I read the article LaValle posted yesterday. Judith Brody makes some points that definitely re-routed my thinking about Coe's work. In the first place, she points out that all art is porpaganda, it is impossible to remove the artists' feeling of what is right or wrong from the work they create, how can one fault Coe for that? Propaganda is natural.
Secondly, regarding critics, it is comical that those people who use propaganda themselves can possibly criticize o thersfor doing the same, and if you read the criticism of Coe's work with that in mind it does sort of make it all seem like hogwash.
I think the biggest success of Coe's work is the title. She calls this piece Greed and it does capture the feeling of complete desolation and loss-but like an arrow that hits the wrong target, I don't think the images themselves describe greed, or that it is even fair to categorize these images and sk them to find reason when the cigarette could be a cell phone, the gun a car, the blood could be oil.

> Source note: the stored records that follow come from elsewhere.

Relaxed structures: amorphous Ge36Si29Se28S7

A learned potential made each cell by melting and quenching, and DFT then relaxed it at 0 K.

A cell of the glass, with its volume free (36 Ge, 7 S, 28 Se and 29 Si atoms), relaxed in r2SCAN+rVV10:
100
Lattice="13.7282 0 0 0 13.7282 0 0 0 13.7282" pbc="T T T"
Ge 0.311 6.199 0.041
Si 2.885 8.963 0.146
Se 5.139 9.36 0.107
Ge 4.819 11.71 0.278
Si 12.223 0.978 0.379
Si 8.028 5.235 0.398
Ge 12.362 10.116 0.412
Se 2.587 6.756 0.662
Ge 12.189 7.698 0.746
Si 0.148 3.857 0.807
Si 5.775 3.581 0.86
Se 8.38 7.388 1.043
Ge 0.383 13.536 1.093
Se 8.876 10.921 1.533
Ge 6.922 12.352 1.538
Ge 1.995 10.274 1.915
Si 13.637 11.347 1.914
Se 10.885 1.769 2.042
Ge 2.155 3.074 2.042
Se 7.716 3.677 2.048
Ge 3.388 12.286 2.178
Se 4.225 4.202 2.365
Si 12.255 3.557 2.561
Ge 2.068 0.631 2.67
S 10.893 5.19 2.853
Si 12.045 7.028 3.04
Ge 5.302 12.345 3.686
Ge 1.891 8.81 3.833
Ge 1.291 4.378 3.949
Se 10.596 8.508 4.04
Se 13.041 11.839 4.037
Ge 0.488 6.733 4.08
S 13.168 3.138 4.432
Se 4.241 8.772 4.401
Se 4.886 0.763 4.68
Ge 8.109 13.685 4.939
Se 9.924 12.078 4.998
Ge 2.53 0.356 5.167
Ge 0.705 10.346 5.297
Se 9.516 1.922 5.436
Si 4.387 10.849 5.408
S 4.415 4.935 5.774
Si 2.428 4.234 6.022
Ge 10.921 5.415 6.291
Se 7.396 9.344 6.326
Ge 2.332 11.852 6.293
Ge 13.3 6.582 6.366
Si 10.822 8.82 6.364
Si 9.319 10.59 6.561
Ge 13.114 8.977 6.793
Se 7.367 4.389 6.929
S 12.824 1.003 6.97
Ge 2.38 2.071 6.958
Si 5.957 10.928 7.1
Si 10.744 1.598 7.29
Se 6.955 13.031 7.326
Si 5.242 4.284 7.634
Ge 1.385 5.587 7.631
Se 10.013 7.24 7.751
Se 3.857 8.768 7.791
Se 4.371 2.205 8.279
Se 10.776 3.646 8.318
Si 0.451 1.87 8.429
Si 8.785 11.959 8.381
Si 3.028 6.889 8.839
Ge 1.588 11.723 8.794
Si 9.984 0.158 8.963
Ge 0.036 9.652 8.989
Ge 8.454 4.714 9.117
Si 5.112 10.158 9.186
Si 0.446 4.124 9.297
Se 4.904 5.727 9.459
Ge 0.486 13.722 9.994
Se 6.994 2.911 10.178
Si 8.299 1.116 10.323
Se 12.413 5.233 10.302
Ge 1.377 7.874 10.267
S 6.742 9.31 10.295
Ge 11.817 13.087 10.346
Si 12.131 10.704 10.433
Si 8.118 10.997 10.434
Si 3.309 11.083 10.396
Se 1.965 4.205 11.06
Si 0.531 5.98 11.422
S 9.848 7.881 11.387
Si 10.061 10.019 11.388
Ge 7.141 13.054 11.398
Ge 2.073 9.556 11.768
Se 3.659 12.821 11.924
Ge 0.028 10.824 12.217
Ge 1.12 13.099 12.39
Ge 9.219 1.336 12.518
Ge 10.922 13.307 12.681
Se 13.007 2.659 12.772
Se 9.881 4.817 12.86
S 6.159 5.08 13.109
Si 10.149 7.061 13.34
Si 10.315 11.125 13.454
Se 5.175 1.607 13.641
Ge 7.275 0.443 13.667

A cell of the glass, with its volume free (36 Ge, 7 S, 28 Se and 29 Si atoms), relaxed in r2SCAN+rVV10:
100
Lattice="13.3707 0 0 0 13.3707 0 0 0 13.3707" pbc="T T T"
Ge 10.635 2.582 0.11
Ge 8.766 6 0.149
S 3.339 12.44 0.391
Ge 7.769 13.156 0.38
Ge 8.22 2.288 0.47
S 5.097 4.08 0.66
Si 1.201 12.629 0.653
Si 10.83 4.921 0.763
S 2.625 8.965 0.95
Si 0.658 1.449 1.05
Si 7.148 4.42 1.233
Se 8.904 8.195 1.244
Se 5.876 9.962 1.33
Ge 0.342 9.055 1.442
Si 3.691 10.666 1.575
Ge 11.126 12.245 1.829
Ge 11.721 1.322 1.936
Si 1.859 4.725 2.122
Ge 13.345 11.31 2.309
Ge 6.997 11.879 2.283
Se 4.475 1.62 2.736
Ge 2.091 2.444 2.667
Se 10.988 5.016 3.047
Se 3.587 5.768 3.12
Si 13.28 5.213 3.326
Ge 0.397 7.521 3.369
S 8.005 1.59 3.548
Se 7.184 5.073 3.465
Ge 9.232 11.754 3.481
Ge 5.135 12.734 3.628
Se 3.259 11.312 3.74
Ge 2.728 7.744 4.335
Ge 11.331 2.078 4.354
Si 9.542 0.443 4.728
Si 7.129 3.137 4.705
Ge 12.184 8.821 4.65
Se 6.355 9.385 4.73
Se 9.929 7.983 4.832
Ge 0.227 10.929 4.811
Si 1.359 2.334 4.932
Se 13.252 0.671 5.107
Ge 4.975 2.045 5.146
Ge 8.7 9.981 5.115
Se 0.267 4.413 5.525
Se 5.844 13.213 5.815
Se 11.463 11.518 6.049
Se 2.962 1.494 6.286
Ge 2.175 6.118 6.266
Se 8.066 3.599 6.686
S 12.949 8.243 6.728
Si 5.686 9.171 6.883
Si 9.234 0.079 7.052
Se 3.932 4.69 7.136
Se 3.424 9.576 7.136
Ge 8.879 11.016 7.332
Se 10.161 5.773 7.592
Se 6.415 7.217 7.739
Si 11.33 7.705 7.978
Si 12.298 12.315 8.035
Se 1.167 12.446 8.029
S 11.071 0.76 8.089
Si 7.911 1.741 8.137
Se 6.54 10.938 8.172
Se 0.649 2.731 8.517
S 5.809 1.614 8.574
Ge 1.621 6.511 8.654
Ge 10.044 9.507 8.891
Ge 2.501 4.229 9.043
Si 3.127 8.355 9.085
Ge 12.896 7.159 9.652
Si 5.328 7.791 9.722
Si 9.796 5.145 9.801
Si 11.695 10.941 9.832
Ge 9.152 2.782 9.96
Se 8.328 12.77 10.142
Si 6.594 9.688 10.196
Ge 2.165 12.345 10.313
Ge 12.946 3 10.625
Ge 5.449 1.596 10.812
Ge 11.951 5.266 10.831
Si 8.772 8.865 10.831
Si 13.137 9.257 10.798
Se 2.103 9.7 10.765
Ge 3.454 3.165 11.143
Ge 8.277 6.501 11.115
Si 10.961 1.718 11.193
Ge 10.574 12.647 11.222
Se 5.168 10.973 11.399
Se 7.321 3.067 11.567
Ge 6.518 12.904 11.696
Ge 5.967 6.911 11.82
Se 0.221 12.414 11.924
Si 4.565 5.035 12.16
Se 2.693 6.424 12.221
Ge 1.234 2.847 12.445
Si 12.255 8.571 12.895
Si 9.888 9.391 12.91
Si 12.406 6.154 12.982
Si 1.17 5.125 13.311
Si 9.802 11.782 13.305

A cell of the glass, with its volume free (36 Ge, 7 S, 28 Se and 29 Si atoms), relaxed in r2SCAN+rVV10:
100
Lattice="13.3642 0 0 0 13.3642 0 0 0 13.3642" pbc="T T T"
Se 9.211 2.342 0.225
Ge 1.305 4.993 0.159
Si 10.984 12.7 0.221
Ge 5.737 1.904 0.353
Se 4.007 7.152 0.41
Ge 5.626 10.446 0.399
Ge 2.808 12.918 0.463
Se 10.045 6.071 0.746
Si 10.806 3.851 0.826
Se 6.41 4.152 0.788
Ge 12.466 10.834 0.931
Ge 0.602 7.156 1.135
Ge 12.539 1.047 1.161
Ge 9.137 9.714 1.208
Si 8.911 12.136 1.152
Si 2.741 3.594 1.468
Ge 0.715 12.543 1.643
Si 4.46 11.93 1.817
Si 11.817 6.929 2.077
Ge 6.882 9.147 2.104
Ge 5.919 0.402 2.297
Ge 4.73 4.747 2.399
Ge 11.159 9.202 2.617
Ge 8.186 6.022 2.682
Ge 5.25 7.293 2.698
S 1.348 2.78 2.884
Si 11.02 3.587 3.137
Si 7.832 12.648 3.205
Se 11.532 1.377 3.395
Ge 1.317 7.855 3.433
Si 3.532 11.015 3.763
Si 1.576 12.298 3.829
Si 12.23 5.476 3.914
Se 8.971 4.061 4.007
Ge 3.551 8.609 4.003
Ge 4.75 1.561 4.085
Ge 7.046 10.582 4.138
Ge 2.351 1.21 4.168
Ge 9.368 7.883 4.164
Se 1.118 5.672 4.382
Ge 12.894 9.43 4.429
Se 5.263 3.835 4.542
S 13.324 11.646 5.118
Se 8 0.702 5.188
Se 6.416 7.076 5.178
Si 5.188 11.385 5.368
Si 11.001 6.711 5.463
Si 8.563 9.551 5.711
Si 5.683 0.287 5.863
Si 4.633 8.175 6.148
Se 10.163 11.143 6.295
Si 2.059 1.651 6.447
Se 12.252 8.358 6.469
Se 13.308 2.35 6.909
Se 9.98 5.451 7.056
S 5.08 10.095 7.069
Si 8.966 12.906 7.058
S 2.708 13.135 7.198
S 3.229 3.226 7.291
Se 0.556 5.824 7.727
S 3.725 7.041 7.659
Ge 0.651 12.107 7.735
Se 7.911 8.776 7.829
Se 1.822 9.929 7.761
Se 10.557 0.845 7.893
Si 1.302 3.74 8.104
Ge 6.065 0.984 8.155
Se 7.238 3.03 8.193
S 7.406 12.452 8.424
Ge 9.59 7.18 8.692
Ge 9.59 2.894 9.011
Ge 5.519 6.403 9.088
Si 0.954 9.138 9.661
Ge 0.766 6.74 9.909
Se 12.18 9.982 9.879
Si 4.845 0.685 10.214
Se 8.398 5.871 10.345
Se 4.461 11.786 10.291
Si 1.331 3.349 10.374
Se 5.825 8.566 10.658
Se 4.333 4.873 10.754
Se 1.129 13.352 10.772
Se 11.937 6.339 10.86
Ge 8.693 10.978 10.876
Si 2.784 1.658 11.038
Se 12.529 2.823 11.02
Ge 9.041 1.598 11.237
Si 2.156 5.296 11.27
Se 10.491 12.822 11.29
Si 11.715 8.503 11.594
Ge 2.128 9.629 11.69
Si 2.634 11.917 11.676
Ge 6.712 0.822 11.779
Ge 7.52 7.264 12.148
Ge 9.434 8.986 12.21
Si 4.333 8.894 12.422
Ge 7.266 11.962 12.695
Ge 0.182 9.034 13.041
Si 12.856 3.272 13.261
Si 3.35 1.839 13.355

A cell of the glass, with its volume free (36 Ge, 7 S, 28 Se and 29 Si atoms), relaxed in r2SCAN+rVV10:
100
Lattice="13.4408 0 0 0 13.4408 0 0 0 13.4408" pbc="T T T"
Ge 5.077 11.624 0.075
Si 3.904 7.705 0.518
Se 10.67 2.47 0.614
Se 7.031 12.856 0.687
Ge 7.249 9.167 0.845
Se 4.669 3.067 0.939
Se 7.9 5.043 0.992
Ge 1.859 11.999 0.986
Se 11.129 7.141 1.113
Ge 1.634 7.772 1.236
Se 1.378 5.363 1.493
Se 1.895 0.974 1.853
Se 3.87 10.953 2.049
Ge 7.192 7.053 2.104
Ge 10.235 11.13 2.137
Si 7.766 11.217 2.114
Ge 12.036 12.771 2.23
Ge 3.533 4.693 2.41
Ge 4.823 6.806 2.566
Ge 4.24 1.394 2.901
Si 0.554 11.393 2.924
Se 12.778 3.233 3.263
Si 10.729 6.569 3.296
Ge 0.797 8.979 3.275
Ge 8.981 2.914 3.483
Ge 12.188 1.069 4.046
Si 10.888 4.358 4.002
Ge 8.551 7.3 4.082
Si 10.712 10.06 4.246
Se 3.327 3.261 4.259
Ge 12.145 8.174 4.281
Si 6.89 11.144 4.335
Ge 4.497 10.664 4.574
Se 7.033 3.87 4.673
Ge 4.587 8.119 4.673
Se 1.462 12.451 4.797
Se 1.417 5.77 5.114
Ge 8.546 9.562 5.127
Ge 2.173 8.06 5.186
Se 10.082 1.347 5.356
Se 7.025 13.187 5.52
Si 7.621 5.84 5.662
Se 11.412 11.544 5.869
Si 11.246 4.633 6.291
Si 0.203 11.327 6.344
Se 5.764 6.913 6.543
Se 0.218 2.079 6.609
Si 12.45 7.878 6.642
Si 13.276 5.723 6.749
Se 3.794 1.077 6.833
Si 0.917 9.158 6.945
Si 11.384 2.466 6.979
Si 5.478 13.043 7.241
Ge 9.378 5.705 7.308
Se 4.931 10.817 7.404
Ge 8.746 9.58 7.603
Ge 10.427 7.839 7.886
S 7.186 3.17 8.079
S 0.136 12.542 8.121
Se 9.706 13.303 8.464
Si 0.788 2.545 8.801
Ge 0.827 5.022 8.817
Se 3.142 5.864 8.814
Ge 2.969 1.361 9.084
Si 10.882 1.705 9.182
Si 8.365 4.662 9.177
Ge 7.076 8.501 9.176
Si 1.582 9.398 9.172
S 6.253 13.379 9.2
Ge 9.768 11.097 9.361
Ge 3.681 10.582 9.491
Si 6.357 2.054 9.679
Si 0.189 11.145 9.75
S 12.806 1.656 10.173
S 4.395 2.774 10.183
Ge 11.217 7.685 10.184
Ge 7.079 6.329 10.448
Si 5.003 8.782 10.412
Si 2.996 12.728 10.428
Si 9.563 3.17 10.512
Si 13.129 6.235 10.541
Ge 11.663 10.117 10.73
Si 3.478 7.007 10.788
Se 7.774 10.586 10.751
Si 1.323 7.866 10.971
S 1.095 12.305 11.311
Se 7.719 2.153 11.53
Ge 9.18 7.142 11.473
Se 4.27 0.104 12.211
Se 12.966 4.734 12.27
Si 10.79 3.973 12.383
Ge 8.861 9.302 12.512
Se 10.225 12.96 12.451
S 4.136 6.004 12.585
Ge 5.271 9.292 12.764
Se 0.542 8.947 12.865
Ge 10.782 10.713 13.046
Ge 2.625 2.08 13.189
Si 9.728 5.799 13.323
Ge 12.184 0.616 13.417

A cell of the glass, with its volume free (36 Ge, 7 S, 28 Se and 29 Si atoms), relaxed in r2SCAN+rVV10:
100
Lattice="13.6213 0 0 0 13.6213 0 0 0 13.6213" pbc="T T T"
Ge 0.93 0.052 0.201
Ge 4.911 2.695 0.214
Ge 8.077 7.227 0.407
Si 13.416 4.406 0.47
Ge 10.449 3.476 0.698
Ge 8.655 10.547 0.741
Si 3.298 10.634 0.689
Ge 9.127 1.381 0.755
Ge 8.548 4.937 0.901
Se 10.854 11.69 0.981
Si 4.268 8.572 1.17
Ge 12.854 9.898 1.19
Se 6.89 12.151 1.173
Se 1.784 3.499 1.27
Ge 4.935 4.894 1.526
S 5.056 0.972 1.881
Se 2.396 7.735 2.087
Si 1.289 1.416 2.205
Se 12.008 4.415 2.262
Ge 8.027 8.726 2.291
Ge 6.984 3.97 2.473
S 8.765 0.647 2.823
Si 3.269 0.364 2.947
Ge 3.045 11.591 2.887
Si 5.724 9.05 3.008
Ge 3.491 6.045 3.345
Ge 6.809 1.673 3.534
S 0.852 11.485 3.581
Se 13.231 1.42 3.773
Se 11.462 8.48 4.143
Se 1.311 5.519 4.215
Si 9.248 7.996 4.196
Ge 6.912 5.38 4.447
Si 4.674 10.696 4.433
Ge 5.338 7.234 4.585
Se 9.21 5.866 4.926
Se 11.037 12.157 4.883
Se 5.935 12.616 4.925
Se 4.273 2.75 5.228
Ge 3.894 0.256 5.268
Si 10.571 10.047 5.568
Se 8.368 9.55 5.662
Si 0.942 11.244 5.718
Si 0.606 1.376 5.87
Se 8.165 2.664 6.209
Si 6.218 3.852 6.157
Se 1.608 9.21 6.347
Si 1.69 5.374 6.452
Ge 2.145 3.081 6.626
Si 12.453 11.709 6.65
Ge 3.843 10.25 6.702
Ge 1.96 13.176 6.726
Si 4.79 8.047 6.835
Se 12.398 1.772 7.279
Se 8.427 12.751 7.41
Se 11.532 9.83 7.611
Se 13.433 5.609 7.654
Si 3.473 6.326 7.677
Si 7.896 1.276 7.978
Ge 5.262 4.761 8.082
Si 12.075 13.315 8.298
Se 6.444 8.335 8.426
S 5.163 12.821 8.49
Se 8.933 5.657 8.851
Ge 2.201 2.752 9.027
Si 9.855 13.297 9.112
Ge 1.859 0.343 9.153
Si 6.741 6.218 9.224
Si 5.967 1.085 9.262
S 9.468 1.803 9.341
Si 4.521 2.956 9.43
S 2.74 6.719 9.609
Ge 1.002 5.069 9.85
S 2.72 10.565 9.937
Si 3.566 12.533 9.906
Ge 13.441 13.151 10.237
Se 11.702 4.114 10.556
Se 9.35 8.99 10.596
Se 13.223 8.874 10.652
Ge 9.657 5.232 11.079
Ge 0.726 10.951 11.061
Si 6.837 0.475 11.33
Ge 8.878 12.66 11.263
Se 4.225 4.036 11.485
Ge 5.998 5.681 11.491
Se 6.036 9.957 11.799
Ge 4.642 13.2 11.9
Si 8.284 10.433 11.954
Ge 12.626 0.741 12.314
Ge 7.806 4.223 12.309
Ge 9.955 7.413 12.321
Si 12.126 3.15 12.57
Se 2.982 1.219 12.653
Ge 12.388 8.234 12.845
Si 7.192 2.051 12.972
Si 10.434 13.408 13.029
Se 0.4 6.363 13.077
Si 5.229 11.486 13.347
Ge 1.057 11.178 13.498
Ge 5.605 6.865 13.616

A cell of the glass, with its volume free (36 Ge, 7 S, 28 Se and 29 Si atoms), relaxed in r2SCAN+rVV10:
100
Lattice="13.4852 0 0 0 13.4852 0 0 0 13.4852" pbc="T T T"
Ge 10.136 3.009 0.216
Si 11.274 5.106 0.294
Ge 11.813 1.078 0.446
S 8.806 11.656 0.421
Ge 4.074 1.074 0.574
Ge 1.741 3.791 0.727
Ge 5.788 4.921 0.757
Ge 4.247 6.902 0.873
Ge 2.533 9.859 1.176
Se 11.703 8.714 1.332
Ge 4.063 3.334 1.498
Si 10.421 6.851 1.644
Ge 4.733 11.106 1.603
Ge 13.192 4.742 1.782
Se 6.655 8.306 1.823
Si 7.47 1.225 1.997
Se 0.741 11.234 1.956
Si 8.939 3.003 2.245
Si 8.756 12.771 2.23
Ge 2.655 7.837 2.55
Ge 7.512 4.896 2.627
Ge 4.129 13.208 2.641
Se 10.926 13.441 2.592
Si 8.404 7.098 2.757
S 0.572 1.52 2.95
Ge 0.872 6.355 3.234
Si 12.517 3.061 3.373
Si 12.517 7.907 3.355
Ge 6.059 10.107 3.422
Ge 5.907 0.99 3.768
Se 11.069 6.095 3.794
Ge 4.601 3.105 3.893
Ge 10.35 2.028 4.031
Si 8.007 11.416 3.977
Si 1.325 11.044 4.178
Si 6.188 4.691 4.618
Ge 2.654 9.069 4.678
Ge 2.773 12.909 4.685
Si 1.478 1.438 4.883
Se 8.248 7.784 4.957
Se 4.881 6.509 5.191
Si 11.968 9.336 5.152
Ge 9.491 9.849 5.19
Si 2.779 3.305 5.385
Se 12.889 11.42 5.388
Ge 6.817 12.906 5.5
Si 12.954 3.739 5.594
Ge 4.899 9.625 5.676
Si 1.332 5.196 5.847
Si 4.614 12.046 6.028
Si 1.48 7.576 6.217
Se 13.348 1.612 6.476
S 7.115 4.344 6.534
Se 11.091 4.438 6.767
Se 12.682 7.859 6.797
Se 10.26 0.247 7.009
S 3.803 2.557 7.167
Ge 5.473 5.713 7.38
Se 8.688 10.299 7.442
Si 8.313 12.58 7.431
S 2.822 7.971 7.835
Si 4.194 12.642 8.245
Si 3.68 4.346 8.314
Si 1.425 4.986 8.325
S 2.158 13.306 8.496
Si 11.604 3.469 8.778
Si 10.804 1.262 8.996
Se 6.054 7.477 9.001
S 9.067 5.867 9.116
Se 0.406 10.214 9.05
Se 5.497 0.806 9.258
Se 4.126 10.707 9.49
Ge 11.566 11.366 9.499
Se 0.298 3.418 9.551
Ge 1.733 6.988 9.602
Si 7.429 13.15 9.571
Si 2.058 11.599 9.766
Se 12.492 0.189 10.193
Si 10.279 4.617 10.375
Si 7.531 6.476 10.467
Ge 9.073 0.987 10.638
Se 4.406 4.152 10.635
Se 7.238 11.237 10.783
Ge 0.288 8.577 11.003
Si 3.49 6.291 11.111
Ge 8.793 3.208 11.666
Se 11.738 5.877 11.669
Ge 3.016 0.931 11.764
Ge 6.724 4.631 11.858
Se 8.618 7.877 11.928
Se 11.283 10.855 11.888
Se 1.83 12.031 12.003
Ge 10.728 13.176 12.116
Ge 4.544 8.169 12.234
Ge 2.349 9.485 12.276
Se 1.075 2.17 12.643
Ge 6.767 9.1 12.827
Se 2.143 6.005 13.017
Ge 6.615 11.645 13.175
Se 6.46 0.978 13.394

I think the truth, which is that the darkness inside that causes greed, is not really formed by the instruments before us in the image, but by our deeply ingrained desire to live and fear of death. A greed for life is the only thing that can cause the darkness seen in Coe's image.
The title might make one assume that consumerism, guns, drugs, fast food- these are agents of destruction and cause the outcome seen in the image. I think these things come later, and are the effect of greed. The greed as the hunger to control the outcome of our lives and the ones we love causes suffering you can feel in the painting by Coe, but she has used images to get us there which I dont think are really responsible. Or at least not more responsible than everyday things like ipods and lattes. Why alcohol and not coffee?
If we've turned to these things, out of bleak and hollow eyes because we can no longer stand to live our lonely lives, we cannot turn our garbage cans upside down and say "this is because of you- empty hamburger wrapper, gun powder, bloody gloves, this is because of you- that I look this way!"
I think the real problem is the immediate association one makes when encountering a work of art like Greed, that by association to particular objects you have figured out the work, and that it is really too disgusting to stay with. And though you don't like it, there is the critical next step, to form an idea as to why you don't like it. This may be too much to ask, and for that reason I am not completely sure her use of imagery is successful, but maybe it's just not always successful, and in that way it truly resonates with life.
Like greed itself, Greed the painting is demanding, with no payback. It shares no heart and sheds no light, but if you stare it down you can see the comical.